Similarly Richardson's inability (for me at any rate) to portray Anna's relationship with Hickman in truly persuasive scenes (her argument today about how a man must begin with insolence in order to interest a woman is at the very least curious and argues a theory rather than any reality); and his unwillingness or discomfort in portraying the kind of natural softening, which I called love (but am willing to find another word if someone will suggest one), and which one might have expected of Clarissa at this point (people just don't behave in accordance with precepts in this way) seem to me to suggest _Clarissa_ is one of those works which grows out of books more perhaps than out of life.

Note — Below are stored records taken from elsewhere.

Computed values

Task: estimate the DFT-PBE result for the (110) surface of half-Heusler LiInSn (space group F-43m) (11.8 Å film) (remark: doubtful).
Answer: work function 3.41 eV

Q: What does DFT-PBE give for the CoNiGeSi(001) surface (space group P2₁/m) (17.6 Å thick)?
A: The work function is 4.46 eV.

Q: What does PW91 give for the delta′-Ti₂N(110) surface (space group I4₁/amd) (10.2 Å thick)?
A: The work function is 2.63 eV.

Q: What does WC give for Ta substituting for Zr (next to 4 S and 4 Se) in a sheet of ZrSeS2 (1 in 8) (remark: doubtful)?
A: The work function is 4.97 eV.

This is not so with the family scenes we have just all trudged through--the two sisters, the mother & daughter, the brother versus sister, the final climax over Solmes, the aunt's visits&c, they persuaded me at least fully. The problem for me with the scenes with Betty Barnes is they recalled to my mind some of Defoe's dramatic narratives in his Religious Courtship and such like books. One could argue the power of the second phase of the book derives from the sexual combat itself not necessarily the persuasiveness with which the scenes are presented; it's the topic they swerve round rather than the way they swerve.

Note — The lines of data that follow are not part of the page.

Simulation summary

According to one-shot HSE06 on r2SCAN+rVV10 orbitals and geometries, an isolated slab with 6 metal-atom layers built from bulk P42/nmc ZrO2 in the (001) orientation (Miller indices referred to a 3.6 × 3.6 × 5.2 Å cell, under -3% biaxial strain, clean surfaces) (remark: this method missed its lab check; the k-mesh can miss a band edge) has an average bulk-referenced IP of the two surfaces of 8.84 eV.
At the one-shot HSE06 on r2SCAN+rVV10 orbitals and geometries level, a free-standing (112) film of 8 cation layers cut from tetragonal (P42/nmc) Hf0.5Zr0.5O2 (indexed on a 3.6 × 3.6 × 5.2 Å cell, Hf and Zr in alternate planes, with 2 H2O taken up on each face per 37 Å² cell) (remark: not checked against measurements; it may have no barrier to the lower form; sensitive to the arrangement of H; only metastable; the k-mesh can miss a band edge) shows an energy from the valence band maximum to the vacuum level (average of both surfaces) of 7.56 eV, an E_vac − E_CBM averaged over both faces of 1.85 eV and a calculated band gap (counting any surface states) of 5.7 eV.
At the one-shot HSE06 on r2SCAN+rVV10 orbitals and geometries level, a free-standing (011) slab of polar orthorhombic (Pca21) HfO2 with 8 cation layers (polar axis along c, 3 H2O adsorbed on each surface per 37 Å² cell) (remark: this method missed its lab check; sensitive to the arrangement of H; the k-mesh can miss a band edge) shows a bulk-referenced ionization potential of the positively polarized surface of 6.18 eV and a bulk-referenced ionization potential of the negatively polarized surface of 8.69 eV.
According to one-shot HSE06 on r2SCAN+rVV10 orbitals and geometries, a freestanding anatase (I41/amd) TiO2 (001) slab with 6 cation layers (2×2 cell, with 1 × (O replaced by 2 F) on each face per 57 Å² cell) (remark: not checked against measurements; the k-mesh can miss a band edge) has an energy from the valence band maximum to the vacuum level (average of both surfaces) of 8.41 eV.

Calculated properties

unsupported 16-cation-layer (101) slab cleaved from ferroelectric o-HfO2 (Pca21), polar axis along c, clean surfaces, labeled by the as-cut polarization
functional: r²SCAN+rVV10
remark: this method missed its lab check; the film left that phase as it relaxed, and what it became depends on the search; the phase may yet survive in DFT; a lower form may have been missed
cation layer 13–14 spacing change vs. bulk (layer 1 at the positive polar face): -17.1 %
cation layer 14–15 spacing change vs. bulk (layer 1 at the positive polar face): 21.3 %
cation layer 15–16 spacing change vs. bulk (layer 1 at the positive polar face): -28.0 %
Crystal	Space group	Method	Calculated energy gap [eV]
SnCu2Rb2Te4	Ibam	hybrid DFT (HSE06)	1.21
CuCdAlTe3	C222	hybrid DFT (HSE06)	1.73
Computed values

DFT-r2SCAN run on MoAsTe2 (P-3m1) finished: splitting between the top two valence bands at the VBM = 0.34 eV, minimum energy separation to the next conduction band for states near the CBM = 0.00 eV, closest approach in energy of the top valence band to the next lower band around the VBM = 0.31 eV, ⟨mh*⟩ parallel to the layers (r²SCAN) = 1.45 m_0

Perhaps I'm thinking about the literary roots or milieu of Richardson because in a class I teach we are reading Gay's Beggar's Opera; we saw a film by Jonathan Miller and are now working our way through the scenes. What in Gay is clearly meant ironically and cannot be seen as necessarily meant as real (rather as a kind of caricature) has been by Richardson taken for reality and in a sort of solemn way. I've been thinking that Richardson adheres to a Hobbist view of men and women; most people have their worldviews formed at a younger age, and Clarissa came late in life for Richardson; he would have been no longer young even in 1728 (39 years old) when Lockit first opined:

Lion, wolves, and vultures don't live together in herds, droves or flocks.-- Of all animals of prey, man is the only sociable one. Every one of us preys upon his neighbour, and yet we herd together.

I did find the passage in Boswell's Life of Johnson where Johnson refers to the taboo of virginity; one of Lovelace's passages on the "injury" a wife who is not a virgin does to the man who marries her:

the wife by a failure may do much more injury to the huband, than the husband to the wife, and not only to her husband, but to all his family, by obtruding another man's children into his possessions, perhaps to the exclusion of ... his own

is echoed by Johnson:

the chastity of women [is] of the utmost importance, as all property depends upon it (Everyman ed, II, 623). (/blockquote>

Of course the difference is that Lovelace invests the whole procedure of "the ordeal" to see if Clary can hang on to her virginity with such a sense of emotional and intensity (or "sacred" horror) that the robust practical explanation won't do for a convincing explanation of Lovelace's behavior or Clarissa's responses to his sexual advances. It belongs to "the savage mind" to use the old-fashioned phrase of Levi-Strauss's original formulation.

To end my little posting on Richardson's relationship to his milieu, like Gay's Peachums (who everyone will recall believe the widow's hope for her jointure is all that keeps her spirits up), Johnson is not too hopeful about the possibilities of permanent love or joy in marriage:

Sir, it is so far from being natural for a man and woman to live in a state of marriage, that we find all the motives which they have for remaining in that connection, and the restraints which civilized society imposes to prevent separation, are hardly sufficient to keep them together (II, 421).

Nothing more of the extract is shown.